I looked at my implementation of modp reduction I did a few years ago 
for a fixed p. I used Barrett reduction.

At closer look I don't see why multiply+reduction mod p, for a random 
but fixed p, is 2n^2 + n. I got a corrected value for Barrett reduction 

On 08/15/2014 05:55 PM, Michael Hamburg wrote:
> I have some more data.  Summary: “devastating” is probably between 1.8 and 3.1.
> Mod 2^521-1, you can do a multiply in 167 Haswell cycles using a variant of 3-way Chung-Hasan which is specific to that prime.  (Ordinary Karatsuba is no good because the prime has 9 limbs.)  Schoolbook takes 222 cycles with only minor benefits from the prime’s shape.  Maybe a better implementor can get better numbers than mine; this is a rough try in C++ with asm intrinsics for widening multiply.
> I don’t have an implementation on hand of a random prime at that level.  Suppose that for a random prime that size you can do an almost-as-good version of Chung-Hasan in 180 cycles, but then you need to fall back to a digit-serial Montgomery reduction which approximates the schoolbook method.  This includes some of the inter-digit reduction twice, so maybe 222 is 10% too high.  Then the ratio is (180 + 222 * 90%) / 167 ~ 2.3.  A random 512-bit prime also requires this amount of time if you use 9 limbs; with 8 limbs it’s again about the same or maybe slightly worse (see below).
> For comparison, based on the Microsoft data, their prime 2^512 - 569 takes about 255 Sandy Bridge cycles per mul.  This is written in assembly language using the schoolbook method.  This corresponds to about 212 Haswell cycles, since the going rate is about 20%.  So it’s 5% faster than my P-521 schoolbook, but in assembly vs C++/intrinsics.  The ratio with my above estimate for a random prime (using a completely different implementation) is 1.8.  Schoolbook Montgomery for a random prime using Microsoft’s implementation techniques should have a ratio of about (2n^2 + n) / (n^2 + n) ~ 1.9 with n=8 limbs.
> This assumes a random prime vs special one at the “>= 256-bit WF” level, but if tweaking the levels is allowed, the ratio is even more.  A 480-bit special prime, Ridinghood, takes 122 Haswell cycles for a multiply (same as 448-bit Goldilocks).  That’s a ratio of 3.1 vs the above estimate for a 512-bit random prime.  If you scale the numbers to take the shorter length (480 vs 512) into account, the “efficiency ratio” is about 2.8.
> The Ridinghood numbers reflect better tuning than the 521-bit tests, but probably not as much tuning as the Microsoft implementation.  My tests are in C with asm intrinsics.  The difference is maybe 10% vs the C++ above, so figure that a ratio of 2.8 (efficiency ratio 2.5) is probably more fair.
> This doesn’t take into account the ratio of multiplication, squaring, and addition / subtraction.
>> On Aug 15, 2014, at 3:52 PM, Andrey Jivsov <>; wrote:
>> Here is a simple sketch how the prime affects the mop operations.
>> Comparing multiplication of 2 n-limb numbers with the reduction mod n-limb number p:
>> * in case of a random prime, we have n^2 multiplies.
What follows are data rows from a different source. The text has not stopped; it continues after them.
First-principles data

| formula | space group | system | method | remark | result |
|---|---|---|---|---|---|
| α-quartz germanium dioxide | - | H_i migration, path: the lowest for long-range travel, charge +1 | hybrid DFT (HSE06) | not checked against measurements | Em 0.36 eV |
| TiTaN2 | No. 141 | Ru diffusion by exchange with a vacancy, ordered compound, not a random alloy, X_N–V_N pair (X = migrating atom) | PBEsol on r²SCAN geometries | not checked against measurements; activation energies built on it missed their lab check | activation energy for migration in three dimensions 2.29 eV; highest transition-state energy among the impurity hops, referenced to the ground-state impurity–vacancy complex 2.29 eV |
| RuAl (ruthenium aluminide) | No. 221 | Pt diffusion by exchange with a vacancy, substitutional on the Ru site, paired with V_Ru | RPBE on r²SCAN geometries | not checked against measurements; activation energies built on it missed their lab check | activation energy for migration in three dimensions 2.21 eV; highest transition-state energy among the impurity hops, referenced to the ground-state impurity–vacancy complex 2.18 eV |
| TaSi2 (tantalum disilicide) | No. 180 | Ru diffusion by exchange with a vacancy, substitutional on the Ta site, paired with V_Ta | PBEsol on r²SCAN geometries | not checked against measurements; an upper bound; activation energies built on it missed their lab check | migration energy along [001] 5.83 eV; upper bound on the migration barrier for three-dimensional diffusion 6.03 eV; highest transition-state energy among the impurity hops, referenced to the ground-state impurity–vacancy complex 4.28 eV |
| Y adatom on CrB-structured YSi(001) with mixed Si–Y termination | - | unreconstructed | DFT-PBEsol | the same calculation in r2SCAN missed its lab check on pure metals' adatoms; this ideal face wouldn't be stable in equilibrium | migration barrier along [100] 1.66 eV; sum of formation and migration energies for diffusion along [100], stoichiometric composition at 300 °C 3.20 eV; hopping barrier across [100] 1.79 eV; effective diffusion barrier across [100], formation energy plus migration barrier, stoichiometric crystal at 300 °C 3.33 eV |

This gives 2n number, n higher limbs of which will need to be reduced. To accomplish this we multiply p by each of n high limbs, for the total n^2. We have 2n^2 multiplies
Ignoring the fact that some operations in Barrett reduction involve +1, 
-1 of border limbs, Barrett has two multiplies with the following 

* n^2 of n higher limbs (of the 2n-limb number we are reducing) by the 
n-limb precomputed quantity (b^2n)/p, where b is max limb value+1, e.g. 
* it computes another quantity t*p mod b^(n+1), which is roughly n^2/2 
(while you estimate it as n).

The total then is ~ 2.5n^2 v.s. n^2+n for pseudo-Mersenne.

>> * in case of p=2^k-C, we have the same n^2 multiplies, but the reduction results in only n multiplies of high limbs by C. We have n^2 + n
>> So this is (n^2 + n) / 2n^2 ~= 1/2 (pseudo-Mersenne primes have ~50% fewer limb multiplies for multiply+reduce)

(n^2+n)/2.5n^2 ~= 2/5,

pseudo-Mersenne primes use ~40% multiplies.

For 256-bit primes n is likely too low to observe this. n=4, n^2/2 = 8 and I ignored extra limbs.

>> This estimate underestimates  the reduction that takes place for the general p. One needs an additional n divisions (of a limp by the highest limb of p) in denominator, which gives the Mike Hamburg's quantity exactly (which uses the Montgomery reduction method). I didn't count additions/subtractions.
> These divisions are actually multiplies, because you use either Montgomery or Barrett reduction.  So it’s (n^2 + n) / (2n^2 + n).
> Cheers,
> — Mike